• Task details
Using the message on Unicode literal encodings, answer the following in brief.
1. On what day and date, and at what time, was Bengt Richter's message sent, according to its header?
2. Which module and which other tool are each said to be something that "can be easily fixed"?
3. Which would back-port to older Python versions, a comment or a directive statement?

[Python-Dev] Re: PEP: Defining Unicode Literal Encodings (revision 1.1)

Bengt Richter bokr at accessone.com
Sun Jul 15 18:32:52 EDT 2001


On Sun, 15 Jul 2001 13:29:24 -0400, Guido van Rossum <guido at digicool.com> wrote:

>> > Explain again why a directive is better than a specially marked
>> > comment, when your main goal seems to be to make it easy for
>> > non-parsing tools like editors to find it?
>> >...
>> 
>> Parsing tools do need it. The directive changes the file's semantics.
>> Both parsing and non-parsing tools need it.
>
>I understand that.
>
>> I could live with a comment but I think that that is actually harder to
>> implement so I don't understand the benefit...I'm still trying to
>> understand what tools we are protecting. compiler.py can be easily
>> fixed. The real parser/compiler can be easily fixed. The other tools
>> mostly take their cue from one of these two modules, right?
>
>I disagree with the first sentence -- I believe a comment is easier to
>implement.  The directive statement is still problematic.  Martin's
>hack falls short of doing the right thing in all cases: you can't have
>the first statement of your program be "directive = ..." or
>"directive(...)".
>
>Another argument for a comment: I expect there could be situations
>where you want to declare an encoding that doesn't affect the Python
>parser, but that does affect the editor (e.g. when you use the
>encoding only in comments and/or 8-bit strings).  A comment would
>back-port to older Python versions; a directive statement wouldn't.  I
>don't know how important this is though.

• Input data
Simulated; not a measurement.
{"property": "migration barrier of a dopant or an impurity", "host": "AlN", "host_structure": "wurtzite", "guest": "Cl", "defect": "interstitial Cl", "charge": -1, "unpaired_electrons": 0, "choice_of_charge": "A rough first look in r²SCAN tried the charges +1 and −1. This one was taken as the lowest of those over part of the gap. It needn't be the stable one at a given Fermi level.", "definition": "The highest point of the lowest path that was found on which the guest can travel without end in at least one direction, counted from the defect's lowest form (a form is a relaxed local minimum), at a fixed charge and spin. As for diffusion in equilibrium, the path needn't pass through that form, though a guest that starts there has to get out of it first. The guest may take a host atom's site while that atom stays beside it (within 3.3 Å for the lowest form, unless the path has a lower one, and about 4.7 Å on the way, or 0.3 Å more in the larger cell). It leaves out the energy to form the defect, and any trapping at others.", "method": "Plane-wave PAW DFT in our DFT code, on the host's r²SCAN lattice, with the supercell fixed and all atoms free. Forms were relaxed from many starts and joined by climbing-image elastic bands, in r²SCAN at 420 eV, in 96 sites with one mean-value k-point. The search then went on from its low forms and hops in 300 sites with the Γ point. In all it took 99 relaxations and 87 bands in r²SCAN. r²SCAN's barrier is from single points on the deciding structures, at 520 eV with one mean-value k-point. HSE06's adds to each of those the change from r²SCAN to HSE06 in the 96-site cell, where both relaxed the forms and the bands. HSE06 had no search of its own. The barrier has no spin polarisation. Single points at 420 eV, with the searches' k-points, then tested the lowest form and the highest saddle against r²SCAN's triplet and, if that lay under 2.5 eV above, against a start with opposite spins. Warnings about magnetism can come from those. A charged cell has a uniform background, and no correction, which would nearly cancel in a barrier. There is no zero-point, thermal, spin–orbit or added dispersion term.", "known_errors": "Against measured barriers of interstitials, r²SCAN missed 13 in covalent semiconductors, mostly silicon, by 0.11 eV on average (at worst 0.75 too low); 5 of H, Li and He in TiO₂, SnO₂ and In₂O₃ by 0.42 eV on average (at worst 1.15 too low); and 10 loosely measured ones, most in nitrides, by 0.43 eV on average (at worst 1.15 too low). HSE06 did about as well. None was of a halogen or in HfO₂, ZrO₂ or Al₂O₃, and a measured barrier can include trapping or be along a harder direction. The search can miss a lower form or path. A second one, with other random starts and twice the effort, moved 3 of 97 barriers by over 0.1 eV. VASP, on the same structures, came within 0.02 eV of 18 r²SCAN barriers of closed-shell defects in hosts with a gap, on average, and 0.11 at worst.", "doubts": ["Some of these results are doubtful; see the notes after them."], "migration_barrier_eV": {"r2SCAN": 1.12, "HSE06": 1.12}, "r2SCAN_barrier_is_for_travel": "within the (0 0 1) plane", "directions": {"about": "These are r²SCAN's as relaxed, and those by extent count from form A. Directions and planes are in the conventional cell, and stand for their equivalents, which together may span more dimensions than one path does. All but the lowest had a lighter search, and so are upper bounds.", "r2SCAN_barriers_by_extent_of_travel_eV": {"within the (0 0 1) plane": 1.11, "in all three dimensions": 2.23}}, "path": {"about": "Structures and energies here are r²SCAN's as relaxed, before the final single points, and energies count from form A. A letter stands for all of a form's copies by symmetry, and a hop may be taken either way. Up to five of the lowest forms are listed, with those on the path. Other atoms than those named may lie well off their sites.", "forms": {"A": {"r2SCAN_energy_eV": 0.0, "is": "Cl between the sites. Nearest to the guest are 1 Al at 2.05 Å, 1 N at 2.31 Å, 4 Al at 2.35 to 2.54 Å and 2 N at 2.52 Å."}, "B": {"r2SCAN_energy_eV": 0.92, "is": "Cl 0.7 Å from a site of N, with a displaced N atom 2.3 Å from it. Nearest to the guest are 1 Al at 2.02 Å, 1 N at 2.30 Å and 3 Al at 2.36 to 2.42 Å."}, "C": {"r2SCAN_energy_eV": 1.11, "is": "Cl between the sites. Nearest to the guest are 3 Al at 2.19 to 2.22 Å, 3 N at 2.45 to 2.48 Å, 1 Al at 2.56 Å and 1 N at 2.69 Å."}, "D": {"r2SCAN_energy_eV": 1.29, "is": "Cl 0.6 Å from a site of N, with a displaced N atom 2.4 Å from it. Nearest to the guest are 2 Al at 2.15 to 2.16 Å, 1 N at 2.42 Å and 2 Al at 2.60 to 2.62 Å."}, "E": {"r2SCAN_energy_eV": 2.19, "is": "Cl between the sites. Nearest to the guest are 6 Al at 2.15 to 2.34 Å, 3 N at 2.30 Å and at least 3 N at 2.56 to 2.57 Å."}}, "hops": [{"hop": 1, "between": ["C", "A"], "largest_moves": "Cl by 0.9 Å, N by 0.8 Å and Al by 0.7 Å", "r2SCAN_energies_along_it_eV": [1.11, 1.11, 0.89, 0.31, 0.0], "is_the_highest": true}, {"hop": 2, "between": ["A", "A"], "largest_moves": "Cl by 1.5 Å", "r2SCAN_energies_along_it_eV": [0.0, 0.1, 0.1, 0.05, 0.0]}], "a_sequence_of_hops_that_repeats": [1, 1, 2], "at_the_highest_saddle": "Nearest to the guest are 3 Al at 2.19 to 2.22 Å, 3 N at 2.45 to 2.48 Å, 1 Al at 2.56 Å and 1 N at 2.69 Å."}, "r2SCAN_as_relaxed_by_sites_in_the_supercell_eV": {"96": 0.79, "300": 1.11, "96, for the larger cell's form and saddle": 0.79}, "structures": {"about": "The cells are the host's r²SCAN ones. The atoms are those within 4.5 Å of the guest, in Å from it, as r²SCAN relaxed them. The saddle needn't lie beside the lowest form.", "space_group": "P6_3mc (186)", "conventional_cell_ang": [[3.107, 0.0, 0.0], [-1.553, 2.69, 0.0], [0.0, 0.0, 4.978]], "supercell_ang": [[0.0, 0.0, 14.935], [15.533, 0.0, 0.0], [-7.767, 13.452, 0.0]], "lowest_form": ["Cl 0.00 0.00 0.00", "Al 0.69 0.40 -1.89", "N 0.82 0.48 2.10", "Al 0.73 -1.36 1.77", "Al -0.82 1.31 1.77", "N 0.78 -1.55 -1.82", "N -0.95 1.45 -1.82", "Al -0.78 -2.23 -0.92", "Al -2.33 0.44 -0.92", "N -0.83 -2.31 1.05", "N -2.42 0.44 1.04", "N 2.30 1.33 -1.65", "N -2.37 -1.36 -1.53", "Al -2.38 -1.37 1.61", "Al 2.35 1.36 1.81", "N 2.25 -2.24 0.98", "N -0.82 3.07 0.98", "Al 2.26 -2.27 -0.95", "Al -0.83 3.09 -0.95", "Al 3.79 0.42 -0.92", "Al 2.26 3.07 -0.92", "N 3.81 0.44 1.00", "N 2.29 3.08 1.00", "Al 0.75 -1.53 -3.63", "Al -0.95 1.41 -3.63", "N 0.73 0.42 -3.94", "N 0.73 -1.52 3.67", "N -0.95 1.39 3.67", "Al 0.76 0.44 3.96", "Al 3.80 -1.36 1.59", "Al 0.73 3.97 1.59", "N 3.83 -1.37 -1.52", "N 0.73 4.00 -1.52", "Al -2.38 -1.37 -3.43", "N -0.83 -4.06 -1.50", "N -3.93 1.31 -1.50", "Al -0.84 -4.08 1.60", "Al -3.95 1.32 1.60", "N -2.39 -1.38 3.52", "Al 2.39 1.38 -3.54"], "highest_saddle": ["Cl 0.00 0.00 0.00", "Al -0.99 -1.10 -1.61", "Al 0.49 1.45 -1.57", "Al -1.02 0.62 1.87", "N -1.21 0.74 -1.99", "N -1.04 -1.26 1.85", "N 0.60 1.57 1.82", "Al 2.09 -1.17 -0.90", "N 2.16 -1.21 1.05", "N 0.59 -2.12 -1.67", "N 2.16 0.60 -1.66", "Al 0.59 -2.10 1.75", "Al 2.15 0.59 1.75", "N -2.52 1.49 0.99", "Al -2.56 1.51 -0.96", "N -2.56 -2.07 -1.57", "N 0.54 3.30 -1.56", "Al -2.60 -2.12 1.74", "Al 0.56 3.36 1.73", "N -1.07 0.66 3.76", "Al 0.55 -3.85 -0.92", "Al -1.10 0.67 -3.79", "N 0.56 -3.85 0.99", "Al 3.64 1.50 -0.92", "N 3.65 1.49 0.99", "Al 0.62 -2.13 -3.54", "Al 2.18 0.58 -3.53", "Al -1.02 -1.24 3.89", "Al 0.59 1.55 3.89", "N 0.68 -2.15 3.65", "N 2.23 0.54 3.64", "N -1.00 -1.22 -4.02", "Al -4.09 -1.17 -0.90", "N 0.59 1.53 -4.03", "N -4.10 -1.19 1.00", "Al -1.00 4.18 -0.90", "Al -4.08 0.60 1.59", "N -0.99 4.19 1.00", "N -4.13 0.62 -1.52", "Al -2.54 3.28 1.59", "N -2.57 3.32 -1.52", "N 3.66 -2.08 -1.50"]}, "notes_on_the_results": {"doubts": ["r²SCAN's barrier changed by +0.32 eV from the smaller supercell to the larger, so it may not be converged in the cell's size."]}, "warnings_in_any_run_including_those_set_aside": {"cutoff_below_recommended": "The cutoff of 420 eV is below the recommended 500 eV.", "neb_end_point": "The last end point is at least 0.009 eV higher than another geometry on the same side of the energy maximum, so the barrier from this end point is underestimated.", "barrier_in_doubt": "The path is highest at an end point, so it has no barrier, to the accuracy of force_tolerance.", "lost_moment": "An atom or the cell lost its initial magnetic moment."}, "run_times": ["a first look at one charge, with several r²SCAN relaxations side by side, in our DFT code (97 atoms): 125 s on 16 vCPUs (AMD EPYC).", "a stretch of the search, which is many r²SCAN relaxations and elastic bands, in our DFT code, 3 runs (97 to 301 atoms): 1,716 to 3,162 s each on 16 vCPUs (AMD EPYC).", "r²SCAN single point, in our DFT code, 2 runs (97 atoms): 14 s each on 16 vCPUs (AMD EPYC).", "r²SCAN single point, at the higher cutoff and on the finer mesh, in our DFT code, 2 runs (301 atoms): 48 to 58 s each on 16 vCPUs (AMD EPYC).", "relaxations in r²SCAN and then in HSE06, in our DFT code (97 atoms): 61 s on 16 vCPUs (AMD EPYC).", "elastic bands in r²SCAN and then in HSE06, with their ends' relaxations, in our DFT code (97 atoms): 162 s on 16 vCPUs (AMD EPYC).", "HSE06 single point, in our DFT code (97 atoms): 36 s on 16 vCPUs (AMD EPYC).", "r²SCAN single points that test a closed shell against spin-polarised states, in our DFT code, 3 runs (97 to 301 atoms): 39 to 113 s each on 16 vCPUs (AMD EPYC)."]}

after is in the lowest form that was found, and not the path's own. In that form the metal atom has moved by 4.5 Å, and the value includes that. Its own record lists a doubt.", "r²SCAN+rVV10": -0.55, "rev-vdW-DF2": -0.66, "RPBE": -0.64, "HSE06-D3(BJ)": -0.44, "ωB97M-V": -0.5}, {"member": "fluorinated α-Al₂O₃(0001), with 10.2 F per nm²", "note": "F* + AlCl(CH₃)₂ → CH₃* + AlFCl(CH₃). It's on the prepared surface, which can rebuild to a lower form. Its own record lists a doubt.", "r²SCAN+rVV10": -0.27, "HSE06-D3(BJ)": -0.31, "rev-vdW-DF2": -0.32, "RPBE": -0.23, "ωB97M-V": -0.31}, {"member": "fluorinated α-Al₂O₃(0001), with 15.3 F per nm²", "note": "F* + AlCl(CH₃)₂ → CH₃* + AlFCl(CH₃). The surface after is in the lowest form that was found, and not the path's own. Its own record lists a doubt.", "r²SCAN+rVV10": 1.01, "rev-vdW-DF2": 0.93, "RPBE": 1.14, "HSE06-D3(BJ)": 0.92, "ωB97M-V": 0.96}, {"member": "fluorinated β-Ga₂O₃(010), with 11.6 F per nm²", "note": "F* + AlCl(CH₃)₂ → CH₃* + AlFCl(CH₃). It's on the prepared surface, which can rebuild to a lower form. Its own record lists a doubt.", "r²SCAN+rVV10": -0.96, "HSE06-D3(BJ)": -1.19, "rev-vdW-DF2": -1.17, "RPBE": -1.32, "ωB97M-V": -0.95}, {"member": "α-AlF₃(01-12) at its fivefold site", "note": "F* + AlCl(CH₃)₂ → CH₃* + AlFCl(CH₃). Its own record lists a doubt.", "r²SCAN+rVV10": 0.89, "HSE06-D3(BJ)": 0.89, "rev-vdW-DF2": 0.8, "RPBE": 0.94, "ωB97M-V": 0.84}, {"member": "α-AlF₃(01-12) at its sixfold site", "note": "F* + AlCl(CH₃)₂ → CH₃* + AlFCl(CH₃). Its own record lists a doubt.", "r²SCAN+rVV10": 0.16, "HSE06-D3(BJ)": 0.13, "rev-vdW-DF2": 0.08, "RPBE": 0.16, "ωB97M-V": 0.11}, {"member": "α-AlF₃(01-12) with one added AlF₃ unit", "note": "F* + AlCl(CH₃)₂ → CH₃* + AlFCl(CH₃). Its own record lists a doubt.", "r²SCAN+rVV10": -0.15, "HSE06-D3(BJ)": -0.17, "rev-vdW-DF2": -0.21, "RPBE": -0.19, "ωB97M-V": -0.18}, {"member": "α-cristobalite SiO₂(101) with 4.9 F per nm²", "note": "F* + AlCl(CH₃)₂ → CH₃* + AlFCl(CH₃).", "r²SCAN+rVV10": -0.58, "CCSD(T) on a cluster": -0.6, "HSE06-D3(BJ)": -0.61, "rev-vdW-DF2": -0.65, "RPBE": -0.55, "ωB97M-V": -0.61}, {"member": "β-ZrF₄(100)", "note": "F* + AlCl(CH₃)₂ → CH₃* + AlFCl(CH₃). Its own record lists a doubt.", "r²SCAN+rVV10": 0.4, "HSE06-D3(BJ)": 0.39, "rev-vdW-DF2": 0.46, "RPBE": 0.61, "ωB97M-V": 0.41}], "agreement": {"margin": 0.03, "all methods but RPBE and CCSD(T) on a cluster": {"on_each_member's_sign": {"agree": 26, "disagree": 2}, "on_each_pair's_order": {"agree": 338, "disagree": 10, "too_close_to_tell": 30}}, "all methods": {"on_each_member's_sign": {"agree": 26, "disagree": 2}, "on_each_pair's_order": {"agree": 329, "disagree": 21, "too_close_to_tell": 28}}, "HSE06-D3(BJ) against r²SCAN+rVV10": {"on_each_member's_sign": {"agree": 27, "disagree": 0, "too_close_to_tell": 1}, "on_each_pair's_order": {"agree": 345, "disagree": 4, "too_close_to_tell": 29}, "mean_difference": -0.0368, "mean_absolute_difference_as_percent_of_the_mean_size": 11.3, "mean_absolute_difference_in_changes_between_members_as_percent_of_their_mean_size": 10.2}, "rev-vdW-DF2 against r²SCAN+rVV10": {"on_each_member's_sign": {"agree": 26, "disagree": 2}, "on_each_pair's_order": {"agree": 342, "disagree": 5, "too_close_to_tell": 31}, "mean_difference": -0.0604, "mean_absolute_difference_as_percent_of_the_mean_size": 15.1, "mean_absolute_difference_in_changes_between_members_as_percent_of_their_mean_size": 14.5}, "ωB97M-V against r²SCAN+rVV10": {"on_each_member's_sign": {"agree": 26, "disagree": 0, "too_close_to_tell": 1}, "on_each_pair's_order": {"agree": 327, "disagree": 0, "too_close_to_tell": 24}, "mean_difference": -0.0204, "mean_absolute_difference_as_percent_of_the_mean_size": 5.6, "mean_absolute_difference_in_changes_between_members_as_percent_of_their_mean_size": 3.9}, "RPBE against r²SCAN+rVV10": {"on_each_member's_sign": {"agree": 27, "disagree": 1}, "on_each_pair's_order": {"agree": 334, "disagree": 12, "too_close_to_tell": 32}, "mean_difference": 0.0471, "mean_absolute_difference_as_percent_of_the_mean_size": 26.7, "mean_absolute_difference_in_changes_between_members_as_percent_of_their_mean_size": 27.3}, "CCSD(T) on a cluster against r²SCAN+rVV10": {"on_each_member's_sign": {"agree": 2, "disagree": 0}, "on_each_pair's_order": {"agree": 1, "disagree": 0}, "mean_difference": -0.015, "mean_absolute_difference_as_percent_of_the_mean_size": 2.7, "mean_absolute_difference_in_changes_between_members_as_percent_of_their_mean_size": 25.0}}}]}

• Answer box
1. Sunday, July 15, 2001, at 18:32:52 EDT.
2. compiler.py and the real parser/compiler.
3. A comment.